_Work to complete_
Use the transfer pricing text to answer these questions.
1. On what date was Zep Infratech Ltd incorporated?
2. Which of the finally selected companies has the highest OP/OC (%), and what is its figure?
3. Under which sub-sections of 92C has the arm's length price been calculated?

_Exercise passage_
- - - - -

13. The assessee was show caused why the ALP of AE transaction of EPC segment should not be determined at Rs. 1,727,73,407 on the sales part of the international transactions.

14. The Assessee had made detailed submissions in reply to the show cause notice dated 06.10.2016 and claimed Ansal Buildwell Ltd is purely in the business of housing project and Zep Infratech Ltd is a public incorporated on 18.02.1994. Therefore, both are different to the business of the assessee. The contentions of the assessee is considered and both companies have been removed from the selection of comparable companies for calculation of PU.

‘Finally selected companies by this office.

Description OP/OC (%)
Everest Infra Energy Ltd. 19.01
Petron Engineering Construction Ltd. 3.97
Rishi Laser Ltd. 1.80
Shyama Power India Ltd. 14.49
Sunil Hitech Engineers Ltd. 9.27
U B Engineering Ltd. 5.26
Average 8.96%

15. Revised ALP calculated by this office is as below:

Value of the international transaction = Rs. 1 5,68,80,440

Margin of the assessee company = 3.35 %

Margin of the comparable companies taken by TPO = 8. 96%%

Cost Markup (%) Sales
100 3.35 103.35
100 8.96 108.96

ALP of the international transaction = 15,68,80,440108.96/103.35=16,53,96,156

+3% range = Rs.15,21,740,268 to Rs.16,15,86,853.

Adjustment to be made is Rs.85,1 5,716

16. The ALP for the sales calculated on an international transaction of EPC segment has not been determined by the assessee company in accordance with section 92C(3). Hence the arm’s length price has been calculated as per the provision of sub-sections (1) and (2) of 92C. Hence an adjustment amounting to Rs.85,1 5,716 is to be made to the sales of the international transactions.

- - - - -

_Material provided_
[transition-state theory on optB88-vdW//r2SCAN+rVV10] amorphous SiO2 with a methylated surface, used as a model of SiOCH, having 2.8 Si-CH3 and 1.4 OH per square nanometer, reaction O-H* + Ru(EtCp)(NC4H4) → O-Ru(EtCp)* + pyrrole (Ru(EtCp)(NC4H4) = (ethylcyclopentadienyl)(pyrrolyl)ruthenium), 1.45 nm² surface unit cell, gas-phase pressure of 10 Pa (remark: r2SCAN+rVV10 missed its lab check on sticking probabilities; one patch of a glass that a learned potential made; the slab may have a lower form): Ea(from adsorbed state, 250 °C) in the Arrhenius rate law = 1.11 eV, common logarithm of the forward reaction rate coefficient (per second, from the adsorbed state) at 250 °C = 1.6, log10 of the backward rate constant (s⁻¹) at 250 °C = 8.5, log10 of the reactive sticking coefficient at 250 °C = -8.2
[transition-state theory on HSE06-D3(BJ)//r2SCAN+rVV10] a-Si3N4 with 4.3 NH2/nm² and 4.3 NH/nm², reaction N-H* + RuCpEt(CO)2 → N-RuEt(CO)2* + CpH (RuCpEt(CO)2 = dicarbonyl(cyclopentadienyl)(ethyl)ruthenium), 1.16 nm² surface unit cell, gas-phase pressure of 10 Pa (remark: r2SCAN+rVV10 missed its lab check on sticking probabilities; a higher saddle may lie on the way; its edge-sharing tetrahedra may be unusually reactive; one patch of a glass that a learned potential made; the slab has a lower form): Ea(from adsorbed state, 250 °C) in the Arrhenius rate law = 1.58 eV, common logarithm of the forward reaction rate coefficient (per second, from the adsorbed state) at 250 °C = -3.2, log10 of the backward rate constant (s⁻¹) at 250 °C = 8.3, log10 of the reactive sticking coefficient at 250 °C = -13.2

- - - - -

_Response_
1. 18.02.1994.
2. Everest Infra Energy Ltd., with 19.01.
3. Sub-sections (1) and (2).